Friday, July 3, 2009

Red Fruits Home Made Ice Cream



It is getting hot here, and the best way to pay every sweat that we made is to treat oneself with ice cream or sorbet! I am not trying to complain here, i know a person who always complain about the weather, too hot, too cold, and even though i feel the same thing, i try not to be that person, just be thankful for the weather, especially if it is something normal, i mean it is summer, it is normal that we feel like we are in a giant oven box.

Well, industrial ice cream (especially Ben and Jerry, also Hagen Dasz ) are great, but, nothing can beat home made ice cream is you know how to do it well!

2 years ago, i tried making one, but i just hate the egg yolk color domination which does not put the synchronization between the color, and the taste that our brain perceive, beside, since i did not have sorbetière (ice cream maker), the result was full of small crystal, which made the ice cream tasteless. But this time it works quite well...maybe it is just a matter of patience and the fridge as well. I mean we changed our fridge since the last time, so this ice cream has quite a nice taste with less crystal than the last time. And the color of red fruits that i used, covers the color of the egg yolk.

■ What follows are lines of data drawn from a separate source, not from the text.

Q: What does transition-state theory on r2SCAN+rVV10 give for the reaction HfCl4 → HfCl3* + Cl* on a-InGaZnO4 with a surface OH coverage of 6.9 per nm² (1.16 nm² cell, gas at 10 Pa) (remark: this method missed its lab check on sticking probabilities; a lower path may exist; an unconfirmed saddle; one patch of a glass that a learned potential made; other bonds change too; the slab has a lower form; with estimated vibrations)?
A: The log10 kr (reverse reaction, kr in s⁻¹) at 250 °C is -1.1.

Q: What does transition-state theory on optB88-vdW//r2SCAN+rVV10 give for the reaction [C2H5O]* + HfCl4 → Cl* + [C2H5O]HfCl3 at a full inhibitor layer of ethanol (bound by EtOH + OH* → C2H5O* + H2O; 5.9 per nm²), less one molecule per cell, on amorphous HfO2 with 6.7 OH per nm² (1.19 nm² cell, gas at 10 Pa) (remark: not checked against measurements; from a constrained structure, not a true saddle; in the adsorbed product the ligand only bridges to the surface; one patch of a glass that a learned potential made; the top may be a constrained point on the way into the layer; with estimated vibrations)?
A: The log10 kr (reverse reaction, kr in s⁻¹) at 250 °C is 3.6.

Q: What does transition-state theory on HSE06-D3(BJ)//r2SCAN+rVV10 give for the reaction O-H* + Hf(NMe2)4 → O-Hf(NMe2)3* + HNMe2 (Hf(NMe2)4 = tetrakis(dimethylamido)hafnium) at a full inhibitor layer of acetylacetone (enol) (bound by Hacac + OH* → C5H7O2* + H2O; 3.1 per nm²), less one molecule per cell, on a-Ta2O5 with a surface OH coverage of 4.7 per nm² (1.27 nm² cell, gas at 10 Pa) (remark: not checked against measurements; one patch of a glass that a learned potential made; other bonds change too; the slab has a lower form; with estimated vibrations)?
A: The log10 kr (reverse reaction, kr in s⁻¹) at 250 °C is 8.3 and the log10 of the reaction probability per impingement at T = 250 °C is 0.0.

Task: estimate the transition-state theory on r2SCAN+rVV10 result for the reaction [O]* + MoCl5 → Cl* + [O]MoCl4 at a full inhibitor layer of butanoic acid (bound by nPrCOOH → C4H7O* + O* + ½ H2; 3.9 per nm²) on clean molybdenum (110) surface (1.54 nm² cell, gas at 10 Pa) (remark: not checked against measurements; with estimated vibrations).
Answer: log10 kr (reverse reaction, kr in s⁻¹) at 400 °C 7.0, Arrhenius activation energy of the gaseous product's desorption step, 400 °C 1.45 eV, log10 of the pre-exponential factor for product desorption in s⁻¹ at 400 °C 17.7, base-10 logarithm of the product desorption rate constant in s⁻¹ at 400 °C 6.9 and log10 of the reaction probability per impingement at T = 400 °C -1.5

Task: estimate the transition-state theory on optB88-vdW//r2SCAN+rVV10 result for the reaction MoO2Cl2 → MoO2Cl2* (between the inhibitors) at a full inhibitor layer of butanethiol (bound by BuSH → C4H9S* + ½ H2; 5.7 per nm²), less one molecule per cell, on bare Ru(0001) (1.57 nm² cell, gas at 10 Pa) (remark: not checked against measurements; from a constrained structure, not a true saddle; the top may be a constrained point on the way into the layer; with estimated vibrations).
Answer: log10 kr (reverse reaction, kr in s⁻¹) at 400 °C -2.9 and log10 of the reaction probability per impingement at T = 400 °C -1.6

Q: What does transition-state theory on r2SCAN+rVV10 give for the reaction Mo(CO)6 → Mo(CO)5* + CO* at a full inhibitor layer of 2,2,6,6-tetramethyl-3,5-heptanedione (enol) (bound by Hthd → C11H19O2* + ½ H2; 1.3 per nm²) on bare W(110) (1.48 nm² cell, gas at 10 Pa) (remark: not checked against measurements; from a constrained structure, not a true saddle; the rate leaves out the wait in a deeper state, so may be far too fast; the top may be a constrained point on the way into the layer; with estimated vibrations)?
A: The log10 kr (reverse reaction, kr in s⁻¹) at 250 °C is -29.7 and the log10 of the reaction probability per impingement at T = 250 °C is -11.5.

Q: What does transition-state theory on optB88-vdW//r2SCAN+rVV10 give for the reaction HfCp(NMe2)3 → C11H22HfN3* + H* (by C-H scission; HfCp(NMe2)3 = (cyclopentadienyl)tris(dimethylamido)hafnium) at a full inhibitor layer of butanethiol (bound by BuSH → C4H9S* + ½ H2; 6.1 per nm²), less one molecule per cell, on bare Cu(111) (1.48 nm² cell, gas at 10 Pa) (remark: not checked against measurements; a product has no bond to the surface, and might desorb; a surface atom is drawn up, over an unknown barrier; an unconfirmed saddle; with estimated vibrations)?
A: The log10 kr (reverse reaction, kr in s⁻¹) at 250 °C is 12.7.

Task: estimate the transition-state theory on r2SCAN+rVV10 result for the reaction MoCl5 → MoCl4* + Cl* at a full inhibitor layer of methanethiol (bound by MeSH → CH3S* + ½ H2; 6.2 per nm²), less one molecule per cell, on bare TiN(100) slab (1.78 nm² cell, gas at 10 Pa) (remark: not checked against measurements; from a constrained structure, not a true saddle; other bonds change too; the rate leaves out the wait in a deeper state, so may be far too fast; the top may be a constrained point on the way into the layer; with estimated vibrations).
Answer: log10 kr (reverse reaction, kr in s⁻¹) at 400 °C 5.5

Task: estimate the transition-state theory on ωB97M-V//r2SCAN+rVV10 result for the reaction Co(CO)3(NO) → Co(CO)2(NO)* + CO on amorphous Si3N4 with 4.3 NH2 and 4.3 NH per nm² (1.16 nm² cell, gas at 10 Pa) (remark: r2SCAN+rVV10 missed its lab check on sticking probabilities; its edge-sharing tetrahedra may be unusually reactive; its electronic state is in doubt; one patch of a glass that a learned potential made; the slab has a lower form).
Answer: log10 kr (reverse reaction, kr in s⁻¹) at 250 °C 5.4 and log10 of the reaction probability per impingement at T = 250 °C -8.4

Q: What does transition-state theory on optB88-vdW//r2SCAN+rVV10 give for the reaction O-H* + MoCp2H2 → O-MoH2(C5H5)* + CpH (MoCp2H2 = bis(cyclopentadienyl)dihydridomolybdenum) on hydroxylated monoclinic ZrO2(-111), with 4.5 bridging OH per nm² (1.33 nm² cell, gas at 10 Pa) (remark: r2SCAN+rVV10 missed its lab check on sticking probabilities)?
A: The log10 kr (reverse reaction, kr in s⁻¹) at 250 °C is 6.4 and the log10 of the reaction probability per impingement at T = 250 °C is -9.0.

Q: What does transition-state theory on optB88-vdW//r2SCAN+rVV10 give for the reaction O-H* + Ru(chd)(CO)3 → O-Ru(CO)3(chd·H)* (Ru(chd)(CO)3 = tricarbonyl(1,3-cyclohexadiene)ruthenium) on amorphous MoO3 surface bearing 4.1 OH groups per square nanometer, a model of the native oxide on Mo metal (1.46 nm² cell, gas at 10 Pa) (remark: r2SCAN+rVV10 missed its lab check on sticking probabilities; one patch of a glass that a learned potential made; with estimated vibrations)?
A: The log10 kr (reverse reaction, kr in s⁻¹) at 250 °C is 2.9.

Q: What does transition-state theory on r2SCAN+rVV10 give for the reaction O-H* + WCl5 → O-WCl4* + HCl on Cu2O(100) with 5.6 bridging OH per nm² (a model of copper's native oxide) (1.43 nm² cell, gas at 10 Pa) (remark: this method missed its lab check on sticking probabilities; a lower, reacted state exists; with estimated vibrations)?
A: The log10 kr (reverse reaction, kr in s⁻¹) at 250 °C is 8.4 and the log10 of the reaction probability per impingement at T = 250 °C is 0.0.

Task: estimate the transition-state theory on r2SCAN+rVV10 result for the reaction [C4H4N]* + MoCl5 → Cl* + [C4H4N]MoCl4 at a full inhibitor layer of pyrrole (bound by pyrrole + OH* → C4H4N* + H2O; 2.7 per nm²), less one molecule per cell, on a-Al2O3 with a surface OH coverage of 7.2 per nm² (1.11 nm² cell, gas at 10 Pa) (remark: not checked against measurements; from a constrained structure, not a true saddle; in the adsorbed product the ligand only bridges to the surface; one patch of a glass that a learned potential made; the slab has a lower form; with estimated vibrations).
Answer: log10 kr (reverse reaction, kr in s⁻¹) at 400 °C 11.3

Task: estimate the transition-state theory on ωB97M-V//r2SCAN+rVV10 result for the reaction RuO4 → RuO4 (which only trades O with the surface, and is left with no bond to it) on a-SiO2 with 4.1 F/nm² (1.45 nm² cell, gas at 10 Pa) (remark: r2SCAN+rVV10 missed its lab check on sticking probabilities; a product has no bond to the surface, and might desorb; its electronic state is in doubt; one patch of a glass that a learned potential made; other bonds change too; the slab has a lower form; with estimated vibrations).
Answer: log10 kr (reverse reaction, kr in s⁻¹) at 250 °C -9.3

Task: estimate the transition-state theory on r2SCAN+rVV10 result for the reaction Mo(cht)(CO)3 → C10H7MoO3* + H* (by C-H scission; Mo(cht)(CO)3 = tricarbonyl(cycloheptatriene)molybdenum) on clean (001) surface of C54-type TiSi2 (1.57 nm² cell, gas at 10 Pa) (remark: this method missed its lab check on sticking probabilities; a lower path may exist; a lower, reacted state exists; other bonds change too; the slab has a lower form).
Answer: log10 kr (reverse reaction, kr in s⁻¹) at 250 °C 9.6 and log10 of the reaction probability per impingement at T = 250 °C 0.0

Task: estimate the transition-state theory on optB88-vdW//r2SCAN+rVV10 result for the reaction BuSH → SBu* + H* (by S-H scission; BuSH = butanethiol) on bare (010) surface plane of NiSi (Pnma indexing, shortest cell edge along b) (1.13 nm² cell, gas at 10 Pa) (remark: r2SCAN+rVV10 missed its lab check on sticking probabilities; the slab has a lower form).
Answer: log10 kr (reverse reaction, kr in s⁻¹) at 250 °C 3.1 and log10 of the reaction probability per impingement at T = 250 °C 0.0

Task: estimate the transition-state theory on r2SCAN+rVV10 result for the reaction Hf(NMe2)4 → C8H23HfN4* + H* (by C-H scission; Hf(NMe2)4 = tetrakis(dimethylamido)hafnium) at a full inhibitor layer of butanethiol (bound by BuSH → C4H9S* + ½ H2; 5.4 per nm²) on clean platinum (111) surface (1.67 nm² cell, gas at 10 Pa) (remark: not checked against measurements; a higher saddle may lie on the way; a product has no bond to the surface, and might desorb; a surface atom is drawn up, over an unknown barrier; an unconfirmed saddle; with estimated vibrations).
Answer: log10 kr (reverse reaction, kr in s⁻¹) at 250 °C 6.6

For the original recipe, i used Glacé marbrée au Cassis by Susana Tee (Paragon 2004), i modified it as usual (she uses cassis - black currant and whipping cream).

Ingredients
  • 50 cl of milk
  • 2 tps vanilla syrup (liquid)
  • 205 gr white sugar
  • 4 egg yolk
  • 350 gr red fruits (i used the frozen one from Picard)
  • 6 tbs water
  • 50 cl thick cream


Methods:
  1. Into a thick pan, heat the milk and vanilla, until it is close to boiling. Take it out from the fire, and set aside for 30 minutes.
  2. In a recipient, using your mixer, mix half of the sugar together with egg yolk, until you obtain a mousy ribbon. Add the previous milk vanilla to it, and mix with wooden spoon. Pour it into a pan, through a sieve. Cook it in a small fire for 10 – 15 minutes, constantly stir using the wooden spoon, until the liquid covers the spoon when you take it out. Don't let it boiled!
  3. Take off from fire, set it aside for 1 hour, stir it every now and then.
  4. Make the puree of the red fruits. Blend smoothly the fruits, water and the rest of sugar, add it to the egg yolk cream..
  5. Blend your cream very well put it in the fridge.
  6. Put the egg yolk cream in the freezer for 1- 2 hours. Blend it using your blender, and add the thick cream, and put it back to the freezer. Wait for another 1,5 hour, and blend the cream again. Freeze it again until it is completely hard.